Image of Andraea seated in her Quantum Rehab power wheelchair, she is wearing a white dress and a sun hat in front of a sunny stoop in Italy.

Italian Adventures as a Power Wheelchair User: Part 1

I’m writing this post having just returned from the most epic birthday/wedding adventure! In
celebration of my milestone 40th birthday and a surprise elopement, my now wife and I took an
extended vacation to Italy. This was a trip we’d been planning and saving for almost a year, so it was incredible to finally experience it. While I could share of so many adventures, of course traveling in a power wheelchair to another country meant lots of planning and flexibility.

Here are a few of my primary takeaways from international travel as a power chair user:

  • Call airlines far ahead of time. We learned very quickly that international flights must plan ahead to have a device as large as a power chair. Many airlines will have paperwork for you to complete prior to your departure date, and may even require you to attach forms to your chair. This means knowing the dimensions of your mobility device, including weight, width, and height. Also knowing your battery type (wet or dry cell) is very important. We almost were denied access on our return flight because this information was not input correctly, so checking and double-checking all of this is critical.

  • Work with a disability-centered travel agency. Between unfamiliarity with the country and
    language barriers, having travel agencies manage everything from our transportation to tours to hotel accommodations was likely the best move we could’ve made for this trip. Overall, it eliminated so much hassle and even was beneficial during the trip to have them handle any issues that arose. I’d highly recommend Rome and Italy and Altogether Travel if you’re headed to Europe/Italy.

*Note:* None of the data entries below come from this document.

Formula  Method  Result
WTe$_2$(001) [Pmn2$_1$] on AuSn$_4$(010) [Ccce]  ML-r2SCAN+rVV10  work function difference (WTe$_2$ minus AuSn$_4$) 0.33 eV
P-3m1 Ta2C(01-11) on P6/mmm LaGa2(10-12)  ML-r2SCAN+rVV10  work function difference (Ta$_2$C minus LaGa$_2$) 0.90 eV
LaMg$_3$(111) [Fm-3m] on Bi(0001) [R-3m]  ML-r2SCAN+rVV10  work function difference (LaMg$_3$ minus Bi) -1.13 eV
Pd(100) [Fm-3m] on Cu$_3$Al(001) [Pmmn]  ML-r2SCAN+rVV10  work function difference (Pd minus Cu$_3$Al) 0.50 eV
V$_2$B$_3$(010) [Cmcm] on WC(11-20) [P-6m2]  ML-r2SCAN+rVV10  work function difference (V$_2$B$_3$ minus WC) -0.66 eV
Pm-3m LaMg(100) on Pm-3m LaZn(110)  ML-r2SCAN+rVV10  work function difference (LaMg minus LaZn) -0.58 eV
P6/mmm YCu5(10-10) on Pa-3 PdAs2(110)  ML-r2SCAN+rVV10  work function difference (YCu$_5$ minus PdAs$_2$) -1.23 eV
Pd$_3$S(001) [Cmcm] on Cu(100) [Fm-3m], lattice match 2  ML-r2SCAN+rVV10  work function difference (Pd$_3$S minus Cu) 0.08 eV
YB$_6$(111) [Pm-3m] on NiAl(111) [Pm-3m]  ML-r2SCAN+rVV10  work function difference (YB$_6$ minus NiAl) -0.29 eV
YSi$_2$(001) [I4$_1$/amd] on Ni$_3$P(110) [I-4]  ML-r2SCAN+rVV10  work function difference (YSi$_2$ minus Ni$_3$P) -0.28 eV
P-3m1 Sb2Te(0001) on P63/mmc Zr2InN(0001)  ML-r2SCAN+rVV10  work function difference (Sb$_2$Te minus Zr$_2$InN) -0.27 eV
V$_3$Sb(100) [Pm-3n] on MoN(10-10) [P6$_3$mc]  ML-r2SCAN+rVV10  work function difference (V$_3$Sb minus MoN) -0.84 eV
In(101) [I4/mmm] on MoP$_2$(111) [Cmc2$_1$], lattice match 2  ML-r2SCAN+rVV10  work function difference (In minus MoP$_2$) -0.78 eV
WN(10-10) [P-6m2] on SrNbO$_3$(010) [Pnma]  ML-r2SCAN+rVV10  work function difference (WN minus SrNbO$_3$) 3.00 eV
Al(111) [Fm-3m] on NbRu(101) [P4/mmm]  ML-r2SCAN+rVV10  work function difference (Al minus NbRu) -0.40 eV
Ti$_3$B$_4$(001) [Immm] on Pd$_3$B(001) [Pnma]  ML-r2SCAN+rVV10  work function difference (Ti$_3$B$_4$ minus Pd$_3$B) -1.20 eV
P21/m TaS3(10-2) on I41md NbAs(001)  ML-r2SCAN+rVV10  work function difference (TaS$_3$ minus NbAs) 0.96 eV
Co$_2$FeAl(110) [Fm-3m] on BaAg$_2$(011) [Imma]  ML-r2SCAN+rVV10  work function difference (Co$_2$FeAl minus BaAg$_2$) 2.49 eV
In(110) [I4/mmm] on Pd$_2$Si(10-10) [P-62m], lattice match 3  ML-r2SCAN+rVV10  work function difference (In minus Pd$_2$Si) -0.63 eV
Pm-3m Ni3Ge(110) on P63/mmc Cr2AlC(10-10)  ML-r2SCAN+rVV10  work function difference (Ni$_3$Ge minus Cr$_2$AlC) -0.03 eV
PtAl(110) [P2$_1$3] on YB$_{12}$(110) [Fm-3m]  ML-r2SCAN+rVV10  work function difference (PtAl minus YB$_{12}$) -0.18 eV
WP$_2$(010) [Cmc2$_1$] on Cu(111) [Fm-3m]  ML-r2SCAN+rVV10  work function difference (WP$_2$ minus Cu) 0.08 eV
WC(10-11) [P-6m2] on Ti$_6$Ge$_5$(010) [Ibam]  ML-r2SCAN+rVV10  work function difference (WC minus Ti$_6$Ge$_5$) 0.10 eV
Tb(0001) [P6$_3$/mmc] on ZrSi$_2$(021) [Cmcm]  ML-r2SCAN+rVV10  work function difference (Tb minus ZrSi$_2$) -1.56 eV
I4/mmm In(101) on Fm-3m Cu(100)  ML-r2SCAN+rVV10  work function difference (In minus Cu) -0.63 eV
Na(110) [Im-3m] on Fe$_2$B(101) [I4/mcm]  ML-r2SCAN+rVV10  work function difference (Na minus Fe$_2$B) -1.33 eV
YZn(111) [Pm-3m] on Ta$_4$AlC$_3$(0001) [P6$_3$/mmc]  ML-r2SCAN+rVV10  work function difference (YZn minus Ta$_4$AlC$_3$) -1.01 eV
NiSi(011) [Pnma] on Au(100) [Fm-3m]  ML-r2SCAN+rVV10  work function difference (NiSi minus Au) -0.38 eV
Sn(100) [I4$_1$/amd] on TiSi(210) [Pnma]  ML-r2SCAN+rVV10  work function difference (Sn minus TiSi) -0.36 eV
ThNi$_2$(10-11) [P6/mmm] on MoO$_2$(100) [P4$_2$/mnm], lattice match 2  ML-r2SCAN+rVV10  work function difference (ThNi$_2$ minus MoO$_2$) -2.91 eV
Nb$_4$O$_5$(201) [P4$_2$/nmc] on TiSe(10-10) [P6$_3$/mmc]  ML-r2SCAN+rVV10  work function difference (Nb$_4$O$_5$ minus TiSe) -0.19 eV
P-3m1 Ti2O(10-10) on Fm-3m TaC(100)  ML-r2SCAN+rVV10  work function difference (Ti$_2$O minus TaC) -0.04 eV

  • Bring a portable ramp. While Italy is globally recognized as a very accessible country, in comparison to access features in the US, it has a ways to go. Namely, most shops and even many restaurants have at least one large step to enter. One way That we remedied this issue was to carry a portable, 3-foot folding ramp with us. While it may seem cumbersome, we found one with a carrying case that hung beautifully on the back of my #4Front2. With the ramp, there was honestly no building we were unable to enter.

I don’t believe in saying any experience is once in a lifetime. To me, it implies that I’m never going to have the opportunity to do something again. So, while I will say that my recent excursion across Italy was definitely something I plan to do again, it was an absolutely unforgettable experience that I know will be hard to top in the future.